Members of Israel’s special reserve unit “Alpine Mountains” during training on Mount Hermon in Syria (Israeli army) 
Members of Israel’s special reserve unit “Alpine Mountains” during training on Mount Hermon in Syria (Israeli army) 

A senior Israeli official has acknowledged that disagreements with Syria remain “very deep,” dismissing what the United States has described as a positive atmosphere surrounding negotiations. “The reality is quite different,” the official said.

The remarks indicate that Israel intends to preserve the current situation created by its recent occupation of Syrian territory and rejects any withdrawal, not only from Mount Hermon but also from the nine positions it established following the collapse of Bashar al-Assad’s regime.

Israel has reportedly set far-reaching conditions in return, including barring Syria from deploying anti-aircraft missiles.

According to a report by Maariv political correspondent Anna Barsky, intensive talks held in Paris over two days last week, involving representatives from Israel, Syria, and the United States, produced only a limited outcome.

The discussions resulted in an agreement to establish a coordination mechanism aimed at preventing field-level friction, to be managed with active US involvement, but fell short of any broader political or security breakthrough.

Barsky wrote that there is currently no possibility of reaching a security agreement between Israel and Syria. While she cited Syria’s demand for an Israeli withdrawal from Syrian Mount Hermon as the main obstacle, the report suggests that Israel’s own demands are the primary factor blocking progress.

According to the senior official, Israel’s conditions include maintaining the new reality that emerged after Assad’s downfall in December 2024. This includes areas formerly designated as a UN-monitored buffer zone, an additional strip deeper along the border covering about 450 square kilometers, and all the peaks of Mount Hermon.

Israel is also seeking to strip the Syrian army of what it defines as strategic weapons, including advanced anti-aircraft systems or any arms that could disrupt the existing military balance. In addition, it demands that no foreign forces be present in Syria if they could restrict the Israeli army’s freedom of movement, specifically Russian or Turkish forces.

The report noted that the US administration, while pressing both sides to advance toward security understandings, supports Israeli demands it considers essential to Israel’s security, particularly remaining on Mount Hermon, though Washington is expected to propose compromise arrangements.

At the same time, Barsky reported growing concern in Tel Aviv over a parallel Syrian track: efforts by Damascus to coordinate with Moscow to redeploy Russian military forces in Syria, especially in the south.

Israel views such a move as a direct threat to its operational freedom and has worked to thwart initiatives aimed at restoring a Russian presence there. According to Maariv, Israel has conveyed a firm message to Damascus, Moscow, and Washington that it will not tolerate Russian forces in southern Syria.

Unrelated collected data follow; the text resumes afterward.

-8.7, -4.1, -0.8], "spread": [11.6, 9.3, 7.8, 6.8]}}, "log10_share_of_sites_taken_if_it_did_not_react": {"r²SCAN+rVV10": [0.0, 0.0, 0.0, 0.0], "rev-vdW-DF2": [0.0, 0.0, 0.0, 0.0], "optB88-vdW": [0.0, 0.0, 0.0, 0.0], "spread": [0.0, 0.0, 0.0, 0.0]}}, "reactions": [{"equation": "PhSH → SPh* + H*, by S–H scission", "note": "No barrier was found on the path to its product, so its rate is an upper limit.", "vibrations": "calculated", "log10_chance_that_a_colliding_molecule_reacts_before_it_leaves": {"r²SCAN+rVV10": [0.0, 0.0, 0.0, 0.0], "rev-vdW-DF2": [0.0, 0.0, 0.0, 0.0], "optB88-vdW": [0.0, 0.0, 0.0, 0.0], "spread": [0.0, 0.0, 0.0, 0.0]}, "log10_rate_per_site_per_second_if_it_were_the_only_reaction": {"r²SCAN+rVV10": [4.4, 4.3, 4.3, 4.3], "rev-vdW-DF2": [4.4, 4.3, 4.3, 4.3], "optB88-vdW": [4.4, 4.3, 4.3, 4.3], "spread": [0.0, 0.0, 0.0, 0.0]}}, {"equation": "PhSH → S* + C₆H₅* + H*, in which further bonds part too", "vibrations": "calculated and estimated", "over_its_transition_state_from_the_bound_molecule": {"log10_prefactor_per_second_at_250_C": 13.0, "log10_rate_constant_per_second": {"r²SCAN+rVV10": [6.6, 7.8, 8.7, 9.3], "rev-vdW-DF2": [8.0, 9.0, 9.6, 10.1], "optB88-vdW": [8.4, 9.3, 9.9, 10.3], "spread": [1.8, 1.5, 1.2, 1.0]}}, "log10_rate_per_site_per_second_if_it_were_the_only_reaction": {"r²SCAN+rVV10": [4.4, 4.3, 4.3, 4.3], "rev-vdW-DF2": [4.4, 4.3, 4.3, 4.3], "optB88-vdW": [4.4, 4.3, 4.3, 4.3], "spread": [0.0, 0.0, 0.0, 0.0]}}]}, "run_times": ["placing of the adsorbate's starts, by geometry alone: 3 s on 4 vCPUs (Intel Xeon).", "relaxations with a learned potential, and not DFT, 2 runs (77 atoms): 1 to 32 s each on one shared H100.", "anneals by molecular dynamics, and relaxations with a learned potential, and not DFT, 3 runs (77 atoms): 41 to 66 s each on one shared H100.", "search for poses with the learned potential PET-MAD-S 1.6.0 and D3 (77 atoms): 495 s on 16 vCPUs (Intel Xeon).", "r²SCAN+rVV10 relaxation, with the learned potential PET-MAD choosing the steps, 9 runs (64 to 77 atoms): 89 to 659 s each on 16 vCPUs (AMD EPYC).", "r²SCAN+rVV10 single point, with a search for lower electronic states, 9 runs (64 to 77 atoms): 486 to 1,259 s each on 16 vCPUs (AMD EPYC).", "r²SCAN+rVV10 relaxation of a molecule in the DFT code, with the learned potential PET-MAD choosing the steps (13 atoms): 38 s on 8 vCPUs (AMD EPYC).", "r²SCAN+rVV10 single point of a molecule in the DFT code, with a search for lower electronic states (13 atoms): 49 s on 8 vCPUs (AMD EPYC).", "search for the step's paths with the learned potential PET-MAD and D3(BJ), 3 runs (77 atoms): 1,080 to 2,978 s each on 16 vCPUs (AMD EPYC).", "r²SCAN+rVV10 search for saddles and their ends in the DFT code, with the learned potential PET-MAD choosing the steps, 2 runs (77 atoms): 1,441 to 9,996 s each on 16 vCPUs (AMD EPYC).", "rev-vdW-DF2 single point of a molecule in the DFT code, with a search for lower electronic states (13 atoms): 18 s on 8 vCPUs (AMD EPYC).", "optB88-vdW single point of a molecule in the DFT code, with a search for lower electronic states (13 atoms): 19 s on 8 vCPUs (AMD EPYC).", "RPBE single point of a molecule in the DFT code, with a search for lower electronic states (13 atoms): 10 s on 8 vCPUs (AMD EPYC).", "rev-vdW-DF2 single point, with a search for lower electronic states, 3 runs (64 to 77 atoms): 253 to 448 s each on 16 vCPUs (AMD EPYC, Intel Xeon).", "optB88-vdW single point, with a search for lower electronic states, 3 runs (64 to 77 atoms): 310 to 413 s each on 16 vCPUs (AMD EPYC).", "RPBE single point, with a search for lower electronic states, 3 runs (64 to 77 atoms): 242 to 435 s each on 16 vCPUs (AMD EPYC, Intel Xeon).", "rev-vdW-DF2 single points on 3 structures in the DFT code, with a search for lower electronic states (77 atoms): 1,436 s on 16 vCPUs (AMD EPYC).", "optB88-vdW single points on 3 structures in the DFT code, with a search for lower electronic states (77 atoms): 935 s on 16 vCPUs (AMD EPYC).", "RPBE single points on 3 structures in the DFT code, with a search for lower electronic states (77 atoms): 811 s on 16 vCPUs (AMD EPYC).", "r²SCAN+rVV10 force constants by finite differences in the DFT code, 2 runs (77 atoms): 3,113 to 4,973 s each on 16 vCPUs (AMD EPYC, Intel Xeon).", "r²SCAN+rVV10 force constants by finite differences in the DFT code (13 atoms): 321 s on 8 vCPUs (AMD EPYC)."]}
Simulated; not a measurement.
{"formula": "CeBiOSe2", "space_group": "P4/nmm", "property": "plasma frequency and Fermi velocity", "method": {"name": "r²SCAN", "program": "The DFT code and BoltzTraP2 26.3.1", "known_error": "In our tests on 28 metals, its plasma frequencies missed the measured ones by 13% in the median and were mostly too high, most of all in the magnets Fe and FeSn, at 1.7 and 2.6 times the measured."}, "notes": ["These are the figures of the magnetic order that is given, and can change much with that order.", "Where Ce's 4f states lie at the Fermi level, their correlation can make the real velocity and plasma frequency far lower.", "The remaining notes are on the crystal's structure and ground state.", "r²SCAN leaves the 4f electron of trivalent Ce at the Fermi level, which can make an insulator a metal. A partly filled 4f shell has several states in r²SCAN, and a calculation can end in one that is up to 0.1 eV per atom above the lowest.", "r²SCAN can give a metal moments that are too large, or that the real one lacks, and can choose the wrong order."], "caution": "Some of these results are doubtful; see the notes after them.", "structure": {"origin_choice": 2, "cell": {"a": 4.108, "c": 14.449}, "sites": [["Ce", "2c", 0.25, 0.25, 0.0826], ["Bi", "2c", 0.25, 0.25, 0.6297], ["O", "2a", 0.75, 0.25, 0], ["Se", "2c", 0.25, 0.25, 0.3934], ["Se", "2c", 0.25, 0.25, 0.8156]], "relaxed_in": "r²SCAN", "starting_structure": "a calculated one from the Alexandria database"}, "values": {"plasma_frequency_eV": null, "rms_fermi_velocity_1e5_m_per_s": null, "resistivity_times_mean_free_path_1e-16_ohm_m2": null}, "ground_state": {"method": "r²SCAN", "program": "dft", "energy_above_hull_meV_per_atom": 5, "magnetic_order": "antiferromagnetic", "kind_of_order_is_decided_in_this_method": false}, "notes_on_the_results": {"notes": ["The sums over the Fermi surface are at 300 K, without spin–orbit coupling, averaged over magnetic domains. The plasma frequency is Drude's, unscreened. All electrons are taken to have one mean free path λ, which isn't calculated. Correlations that make electrons heavier are left out. The figures below failed a check, so they are only a guide, and aren't given as values.", "The plasma frequency is 2.72 eV in the ab plane and 0.27 along c, with a root mean square of 2.23. The root-mean-square velocity is 2.31 × 10⁵ m/s. On their own k-mesh, these sums have 0.87 states per eV and atom at the Fermi level.", "The resistivity times λ is 28.4 × 10⁻¹⁶ Ω m² in the ab plane and 806 along c, with a harmonic mean of 41.9.", "The figures for the poorest direction aren't settled, since a plasma frequency differs by 0.27 eV between the two densest k-meshes that were used.", "These figures fail our check of the slopes at some points, where the interpolated ones are about 9% too shallow.", "The remaining notes are on the crystal's structure and ground state.", "The magnetic order is undecided, since the lowest states are too close to rank with confidence.", "In its magnetic order, a distortion strains the crystal by up to 1.0%, which is averaged out in the structure that is given."]}, "run_times": {"this_property": ["r²SCAN single point with band energies, 47 runs (20 atoms, 180 k-points, spin-polarised): from 1.7 min (bands at 49 k-points) to 20 min (bands at 320 k-points) on 16 vCPUs, summing to 8.3 h.", "BoltzTraP2, band interpolation and Boltzmann transport, 5 runs (20 atoms, 12 bands): from 4 s (124 irreducible k-points) to 44 s (2,320 irreducible k-points) on 4 vCPUs (AMD EPYC), summing to 69 s.", "BoltzTraP2, band interpolation and Boltzmann transport, 2 runs (20 atoms, 12 bands): 2.0 min (6,525 irreducible k-points) and 10 min (14,154 irreducible k-points) on 32 vCPUs.", "Together these used 139 vCPU-hours."]}}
"Al", "N", "N", "N", "N", "N", "N", "Al", "Al", "Al", "Al", "Al", "Al", "N", "N", "N", "N", "N", "N", "Al", "Al", "Al", "Al", "Al", "Al", "N", "N", "N", "N", "N", "N", "Al", "Al", "Al", "Al", "Al", "Al", "N", "N", "N", "N", "N", "N", "Al", "Al", "Al", "Al", "Al", "Al", "N", "N", "N", "N", "N", "N", "Al", "Al", "Al", "Al", "Al", "Al", "N", "N", "N", "N", "N", "N", "Al", "Al", "Al", "Al", "Al", "Al", "Pt", "Pt", "Pt", "Pt", "Pt", "Bi", "Bi", "Bi", "Bi", "Pt", "Pt", "Pt", "Pt", "Bi", "Bi", "Bi", "Bi", "Pt", "Pt", "Pt", "Pt", "Bi", "Bi", "Bi", "Bi"], "cartesian_positions_angstrom": [[-3.691, 1.531, -14.719], [-3.67, -3.778, -14.958], [-6.021, -2.417, -14.84], [-1.391, 0.196, -14.691], [-7.817, -2.766, -12.631], [-4.339, -2.321, -12.562], [-6.331, -5.596, -12.509], [-2.993, 0.092, -12.326], [-5.268, 1.51, -12.31], [-7.76, -2.688, -10.24], [-0.029, -0.052, -10.242], [-4.653, -2.676, -10.24], [-1.529, -2.642, -10.196], [-3.105, -0.005, -10.153], [-6.22, -5.391, -10.205], [-3.069, -3.562, -9.708], [-4.656, -6.31, -9.701], [-6.199, -3.582, -9.689], [-4.68, -0.874, -9.656], [-3.124, 1.785, -9.644], [-1.58, -0.904, -9.564], [-3.107, -3.589, -7.776], [-4.656, -6.287, -7.781], [-6.205, -3.588, -7.777], [-4.658, -0.899, -7.739], [-3.111, 1.797, -7.739], [-1.559, -0.886, -7.688], [-7.762, -2.691, -7.197], [-6.206, -5.381, -7.187], [-4.653, -2.694, -7.181], [-1.558, -2.698, -7.171], [-4.656, -8.063, -7.152], [-3.118, 0.006, -7.147], [-6.207, -5.38, -5.277], [-3.105, -5.382, -5.283], [-4.658, 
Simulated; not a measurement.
{"formula": "NaTeO2Cl", "space_group": "P2_1/m", "property": "relaxed structure and formation energy", "method": {"name": "r²SCAN", "program": "our DFT code", "known_error": "On oxides and halides in our tests, it missed measured formation enthalpies by 0.07 eV per atom and volumes by 1% on average. Its competing phases and elements may have used any of our builds. Put on one zero, their energies agreed within 0.13 meV per atom in nine of ten, but about one magnetic run in fifty ended in another state."}, "notes": ["A learned potential took the relaxation's first steps, and DFT finished it. No distortion of lower symmetry was looked for, except any that an order of spins or orbitals brings, so the crystal may be unstable against one.", "The values with spin–orbit coupling rest on a further run, with no atom moved. All the others leave it out. In our tests on six compounds, our DFT code and VASP differed by 0.01 eV per atom on average in the coupling's effect on the formation energy.", "The hull is built from a list of measured and predicted phases of these elements, in the same method. Most of those were relaxed by a learned potential and then loosely by DFT, which in a few left the potential's cell as it was.", "A label such as O1 counts that element's sites, in the structure's order.", "The formation energy is relative to bcc Na, trigonal Te, Cl₂ molecules and O₂ molecules.", "Our list of phases has no other structure of this formula, so none was compared.", "The gap in r²SCAN is typically 20 to 30% too narrow, by our tests."], "structure": {"cell": {"a": 6.115, "b": 4.024, "c": 7.603, "beta": 101.53}, "sites": [["Na", "2e", 0.2014, 0.25, 0.4475], ["Te", "2e", 0.1607, 0.25, 0.8948], ["Cl", "2e", 0.5678, 0.25, 0.2885], ["O", "2e", 0.9315, 0.25, 0.055], ["O", "2e", 0.9756, 0.25, 0.676]], "relaxed_in": "r²SCAN", "before_relaxation": {"source": "a calculated one, made by putting other elements into a structure from the Materials Project or the Crystallography Open Database and relaxing it with the learned potential PET-OMat", "space_group": "P2_1/m", "cell": {"a": 6.242, "b": 4.085, "c": 7.658, "beta": 101.44}, "sites": [["Na", "2e", 0.2037, 0.25, 0.447], ["Te", "2e", 0.1593, 0.25, 0.8944], ["Cl", "2e", 0.5623, 0.25, 0.279], ["O", "2e", 0.9304, 0.25, 0.0537], ["O", "2e", 0.9782, 0.25, 0.673]]}}, "values": {"formation_energy_eV_per_atom": -1.45, "energy_above_hull_meV_per_atom": 23, "cohesive_energy_eV_per_atom": 3.51, "band_gap_eV": 3.61, "gap_is_direct": false, "least_direct_gap_eV": 3.93, "density_g_per_cm3": 3.95, "volume_Å3_per_atom": 18.33, "magnetic_order": "none", "formation_energy_with_spin_orbit_eV_per_atom": -1.439, "band_gap_with_spin_orbit_eV": 3.56, "least_direct_gap_with_spin_orbit_eV": 3.87, "dimensions_of_bonding": 3, "is_polar": false, "nearest_neighbours_Å": {"Te–O": 1.82, "Na–O": 2.39, "Na–Cl": 2.75}, "neighbours": {"Na": "4 O (2 at 2.39, 1 at 2.43 and 1 at 3.11 Å) and 3 Cl (1 at 2.75 and 2 at 2.99 Å)", "Te": "4 O (1 at 1.82, 1 at 2.03 and 2 at 2.14 Å) and 2 Cl at 3.11 Å", "Cl": "3 Na (1 at 2.75 and 2 at 2.99 Å) and 2 Te at 3.11 Å", "O1": "3 Te (1 at 2.03 and 2 at 2.14 Å) and 1 Na at 3.11 Å", "O2": "1 Te at 1.82 Å and 3 Na (2 at 2.39 and 1 at 2.43 Å)"}, "shortest_distances_of_other_pairs_Å": {"Na–Na": 3.4, "Na–Te": 3.46}, "lowest_mixture_of_other_formulas": [{"formula": "TeO2", "space_group": "P4_32_12", "share_of_atoms": 0.6, "formation_energy_eV_per_atom": -1.056, "structure_is_from": "the Materials Project"}, {"formula": "NaCl", "space_group": "Fm-3m", "share_of_atoms": 0.4, "formation_energy_eV_per_atom": -2.098, "structure_is_from": "the Materials Project"}], "energy_above_that_mixture_meV_per_atom": 23}, "notes_on_the_results": {"notes": ["Through its 3 Cl and 4 O, Na shares a face with 1 Te, edges with 6 Na and 2 Te, and corners with 5 Te. Through its 2 Cl and 4 O, Te shares a face with 1 Na, edges with 2 Na and 4 Te, and corners with 5 Na.", "No moments survive from a start with parallel spins.", "The band gap is indirect, from a point near k = (0.35, 0, 0.25) to a point near k = (0.48, 0.33, −0.53). The least direct gap lies at a point near k = (0.27, 0.33, 0.27). Here k is in the reciprocal axes of the conventional cell."]}, "run_times": {"relaxation_and_ground_state": ["The learned potential PET-MAD, first guess at the structure, which DFT may not use (10 atoms): 18 s on 4 vCPUs (AMD EPYC).", "Our DFT code, r²SCAN single point, 3 runs (10 atoms): from 6 s (36 k-points) to 17 s (200 k-points) on 4 vCPUs (Intel Xeon), summing to 38 s.", "Our DFT code, r²SCAN relaxation (10 atoms, 48 k-points, 7 steps): 14 s on 4 vCPUs (Intel Xeon).", "Our DFT code, r²SCAN single point with band energies (10 atoms, 48 k-points, bands at 122 k-points): 9 s on 16 vCPUs (Intel Xeon).", "Our DFT code, r²SCAN single point with band energies, 2 runs (10 atoms, 48 k-points): 8 s (bands at 30 k-points) and 12 s (bands at 54 k-points) on 4 vCPUs (Intel Xeon).", "Our DFT code, r²SCAN+SOC single point with band energies (10 atoms, 36 k-points, bands at 15 k-points): 11 s on 16 vCPUs (Intel Xeon).", "Together these used 11 vCPU-minutes."]}}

The newspaper linked this stance to past experience, noting that while Russia maintained two main bases in Syria - Hmeimim Air Base and the naval facility in Tartus - it also deployed military police and observation posts near the disengagement zone in the south. Israel believes a return to that model would impose new operational constraints and alter the rules of engagement.

Although Russia’s footprint in Syria shrank after Assad’s fall, Israeli assessments suggest Moscow is seeking, in coordination with Syria’s new authorities, to rebuild its influence despite its preoccupation with the war in Ukraine.

The report said that both Moscow and Damascus view a Russian presence in southern Syria as strategically valuable, particularly as a means of constraining Israel.